Crikey journalist Tom Cowie writes: [link to www.crikey.com.au]
It had all the makings of yet another social media ‘fail’ (think #cashforyou and #qantasluxury). A big corporation looking to crowdsource a marketing campaign, before everything goes horribly wrong and the whole thing turns into a PR disaster. Except this time it wasn’t true.
In a series of stunning hoaxes aimed at embarrassing petroleum giant Shell, environmentalist activists Greenpeace created an entire website and social media campaign encouraging users to ‘take a moment’ and create a message promoting drilling in the Arctic. Green-thumbed Twitter users have deluged the site with images attacking Shell.

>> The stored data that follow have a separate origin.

GGA-PBEsol predicts that hexagonal Ga2Pt4VZr in P-6m2 (SL with (m, n) = (1, 1)) has a polycrystalline shear wave velocity of 1.980 km s⁻¹ and a Debye temperature Θ_D from the average sound velocity of 263.6 K.

LDA gives tetragonal AlGaTe2 in P4/mmm (SL with (m, n) = (3, 3)) (remark: doubtful: it includes the strain energy of another functional's geometry) a ΔH_f of -0.25 eV atom⁻¹.

HSE gives hexagonal scandium monotelluride (ScTe) in P63/mmc a ΔH_f of -1.31 eV atom⁻¹.

PET-MAD-S 1.6 (machine-learned potential) predicts that rhombohedral Ag3Pt2Ti3 in R-3m (SL with (m, n) = (1, 1)) has a bulk modulus of 143 GPa.

rVV10 predicts that monoclinic SSe3SnZr in Cm has a ΔH_f of -0.82 eV atom⁻¹.

GGA-PBEsol predicts that tetragonal CuMg2Ru in P4/mmm has an average DOS within approximately ±0.4 eV of the Fermi level of 0.481 states/eV per atom.

PBEsol+DMFT predicts that cubic BaNbO6RuSr in F-43m (SL with (m, n) = (1, 1)) has a largest local d moment surviving at long times in the paramagnet of 0.820 μ_B, a maximum instantaneous local moment of a d shell of 1.405 μ_B and a ratio of the quasiparticle effective mass to the band mass of 3.003.

r²SCAN gives Ca2Pd4SnGeSi2 in P4mm (1 + 1 superlattice) a ρ of 6.599 g/cc, a mean nearest-neighbour (NN) spacing of 2.609 Å, a lattice parameter a of 4.311 Å, a unit cell dimension c of 10.20 Å, a mean bond length at the Ge site for 5-fold coordination of 2.517 Å and a mean bond length at the Sn site for 5-fold coordination of 2.659 Å.

GGA-PBEsol predicts that orthorhombic BaCuO3Sr in Pmmm (SL with (m, n) = (1, 1)) has an average DOS within approximately ±0.4 eV of the Fermi level of 0.125 states/eV per atom and a spin polarization around the Fermi energy of 7.25 %.

HSE gives YScN2 in P4/mmm (1 + 1 superlattice) (remark: doubtful) a CBM effective mass of 0.24 m_0.

PET-OMat-S (machine-learned potential) predicts that HfTiCo2Pd2In2 in P4/nmm (2 + 2 superlattice) has a ΔH_f of -0.45 eV atom⁻¹.

In the lab, ZnS (8-layer polytype, P63mc) shows a volume of 19.71 Å³/atom (diffraction). r2SCAN+D3(BJ) predicts that rock-salt zinc sulfide in Fm-3m has an average volume per atom of 15.9 Å^3/atom.

r²SCAN predicts that orthorhombic AlAu2BaGa in Pmm2 (SL with (m, n) = (1, 1)) has an average volume per atom of 22.8 Å^3/atom.

vdW-DF3-opt1 predicts that HfGe in Pnma (remark: doubtful: it includes the strain energy of another functional's geometry) has a ΔH_f of -0.70 eV atom⁻¹.

r2SCAN+rVV10 predicts that hexagonal CdSnTe2 in P63mc (remark: doubtful: two programs disagree under rev-vdW-DF2) has a unit cell dimension c of 17.21 Å.

r²SCAN predicts that FrKAgAuTe2 in P3m1 (1 + 1 superlattice) has a bulk modulus of 28 GPa.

DFT results

[DFT-PBEsol] rhombohedral TiCr3O6 (R3), uniaxial strain ∥ [1-100]: +1%: computed electronic band gap = 0.00 eV
[r2SCAN+rVV10] CdH2O2 (P-3m1), +4.5% uniaxial strain along [11-20]: hole eff. mass (directional harmonic avg.) = 1.149 m₀, E_strain = 4.957 meV/atom, axial stress under uniaxial loading (tensile positive) = 3.827 GPa
[DFT (LDA)] cubic MgZnGa4O8 (F-43m) (remark: doubtful: it includes the strain energy of another functional's geometry): heat of formation = -2.41 eV atom⁻¹
[DFT-r2SCAN] cubic TiGeO4 (F-43m): average volume per atom = 23.0 Å^3/atom
[DFT-HSE06] orthorhombic ordered Hf0.75Ti0.25O2 (Cmmm) (remark: doubtful: it includes the strain energy of another functional's geometry): energy per atom referenced to the Immm atomic arrangement = -0.939 meV/atom
[DFT-PBE] rhombohedral EuCO3 (europium(II) carbonate) (R3m), at p = 12 GPa: volumetric strain = -16.73 %
[DFT-PBEsol] orthorhombic PbTiCSn (Pmm2): density of electronic states g(E) within roughly 0.2 eV on either side of the Fermi level = 0.598 states/eV per atom
[DFT-PBE] CsAgO (I4/mmm), started as I-4m2: calculated density = 4.991 g/cc, mean nearest-neighbor separation = 2.393 angstrom, length of lattice vector a = 10.42 angstrom, length of lattice vector c = 6.298 angstrom, shortest Ag nearest-neighbor distance = 2.071 angstrom [lab value: a = 10.243, c = 6.168 Å (diffraction); CsAgO (KAgO type, I-4): density = 5.1 g/cm³ (directly measured density)]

DFT results

According to SCAN+rVV10, an Au-for-Pb substitution in lead diselenide (PbSe2) in I4/mcm (1 in 8) has a theoretical energy gap between occupied and unoccupied states of 0.000 eV.

According to DD-RSH-CAM, a neutral Br vacancy in RbGeSbBr6 in P312 (27-atom cell) has a theoretical energy gap between occupied and unoccupied states of 2.328 eV, a total spin magnetic moment of the cell of 1 μ_B and a maximum local spin moment of 0.526 μ_B.

At the r2SCAN+D3(BJ) level, As14In2Te19 in P1 (middle pair) shows a theoretical energy gap between occupied and unoccupied states of 0.000 eV.

At the DFT-LDA level, a S-for-Br substitution (site 1 of 2) in Tl2PdFBr3 in Amm2 (1 in 12) (remark: doubtful: the moment doesn't fit the electron count, so bands are partly filled on this k-mesh) shows a theoretical energy gap between occupied and unoccupied states of 0.000 eV.

According to r2SCAN+D3(BJ), a Sn-for-In substitution (site 4 of 6) in In6GaPAs6 in Imm2 (1 in 12) has a theoretical energy gap between occupied and unoccupied states of 0.000 eV.

According to DFT-LDA, a Si-for-Ge substitution in TiRuFeGe in F-43m (1 in 8) has a theoretical energy gap between occupied and unoccupied states of 0.046 eV.

According to DFT (PBEsol), a P-for-N substitution (site 4 of 4) in YScN2 in Cmmm (1 in 24) has a theoretical energy gap between occupied and unoccupied states of 0.000 eV.

According to hybrid DFT (HSE06), an Ir-for-Ru substitution in FeSi-type ruthenium monosilicide (25% Ir) has a theoretical energy gap between occupied and unoccupied states of 0.000 eV.

According to DFT-LDA, the neutral Sb vacancy (site 1 of 5) in Ga2Al4AsSb5 in C2 (36-atom cell) has a theoretical energy gap between occupied and unoccupied states of 0.000 eV.

According to SOGGA, Si7C in I-42m has a theoretical energy gap between occupied and unoccupied states of 0.152 eV.

According to SOGGA11-X, neutral N on the Al site (next to 4 P) in Ga2Al2NP3 in P3m1 (32-atom cell) has a theoretical energy gap between occupied and unoccupied states of 0.000 eV.

At the HSEsol level, the neutral O vacancy (next to 1 Fe) in Sr2FeO3F in I4mm (28-atom cell) shows a theoretical energy gap between occupied and unoccupied states of 1.208 eV, a total spin magnetic moment of the cell of 0.000 μ_B and a maximum local spin moment of 4.037 μ_B.

At the DD-r2SCANH level, a P-for-S substitution (next to 2 In and 1 Sc) in ScInS3 in Cc (1 in 18) shows a theoretical energy gap between occupied and unoccupied states of 1.776 eV, a total spin magnetic moment of the cell of 1 μ_B and a maximum local spin moment of 0.488 μ_B.

According to r2SCAN+SOC, a Sb-for-S substitution (4-fold site) in MgTa2S4 in Imm2 (1 in 20) has a theoretical energy gap between occupied and unoccupied states of 0.000 eV.

According to B1WC, a Se-for-Br substitution (site 1 of 3) in CsInBr3 in P-1 (1 in 18) has a theoretical energy gap between occupied and unoccupied states of 1.379 eV, a total spin magnetic moment of the cell of 1 μ_B and a maximum local spin moment of 0.311 μ_B.

At the DFT (PBEsol) level, a Zn-for-Al substitution in In3GaAl2Sb6 in P2 (1 in 4) shows a theoretical energy gap between occupied and unoccupied states of 0.000 eV.

At the B3LYP level, a Cl-for-O substitution (next to 2 Hf and 1 Ti) in hafnium titanate (HfTiO4) in P-421m (1 in 16) shows a theoretical energy gap between occupied and unoccupied states of 0.000 eV, a total spin magnetic moment of the cell of 1 μ_B and a maximum local spin moment of 0.400 μ_B.

According to hybrid DFT (HSE06), vesignieite BaH2Cu3V2O10 in C2/m (remark: not the ground state) has a theoretical energy gap between occupied and unoccupied states of 3.167 eV and a maximum local spin moment of 0.784 μ_B.

At the r2SCAN+D3(BJ)-ATM level, an Ag-for-Cd substitution (site 4 of 6) in Cd6STe5 in P3m1 (1 in 18) shows a theoretical energy gap between occupied and unoccupied states of 0.000 eV.

At the optB86b-vdW level, the neutral Se vacancy (site 3 of 5) in Sn3GeS3Se5 in P3m1 (48-atom cell) shows a theoretical energy gap between occupied and unoccupied states of 0.000 eV.

According to DFT-LDA, Ti substituting for Fe (site 2 of 2) in FeSi2 in Cmce (1 in 8) has a theoretical energy gap between occupied and unoccupied states of 0.000 eV.

According to hybrid DFT (HSE06), a S-for-Te substitution (6-fold site) in pilsenite (Bi4Te3) in R-3m (1 in 12) (remark: doubtful: the k-points may have missed a band edge, or a crossing of bands) has a theoretical energy gap between occupied and unoccupied states of 0.053 eV.

According to r2SCAN+SOC, a Br-for-S substitution in Cd2Hg2SSe3 in Pm (1 in 4) has a theoretical energy gap between occupied and unoccupied states of 0.000 eV.

According to WC, Te substituting for Se in Cd6S5Se in P2/m (1 in 4) has a theoretical energy gap between occupied and unoccupied states of 0.000 eV.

The website, which was launched in June, has sprung up again in recent days on Twitter, with some users and news sites believing the site to be legitimate Shell campaign. A blog on news site United Press International confessed yesterday that it had been hoaxed by the protest group.
The misguided trust is unsurprising. Greenpeace’s mock ‘Arctic Ready’ website looks impressively authentic, complete with articles about how melting ice caps are providing opportunities to explore the Arctic Ocean.
A Twitter account has been set up to promote the campaign. The hoax has even gone so far as to pretend Shell was investigating the hacked contest.
‘Shell Oil is crowdsourcing an ad campaign and hasn’t realized they’re being trolled… See it now before it’s taken down,’ wrote @MylesNye.
‘Shell just found out why you don’t let the internet write your ad campaign,’ tweeted @jamesmasente.
Some of the most popular slogans, which are set on top of images of polar bears, icebergs and narwhales, are pictured.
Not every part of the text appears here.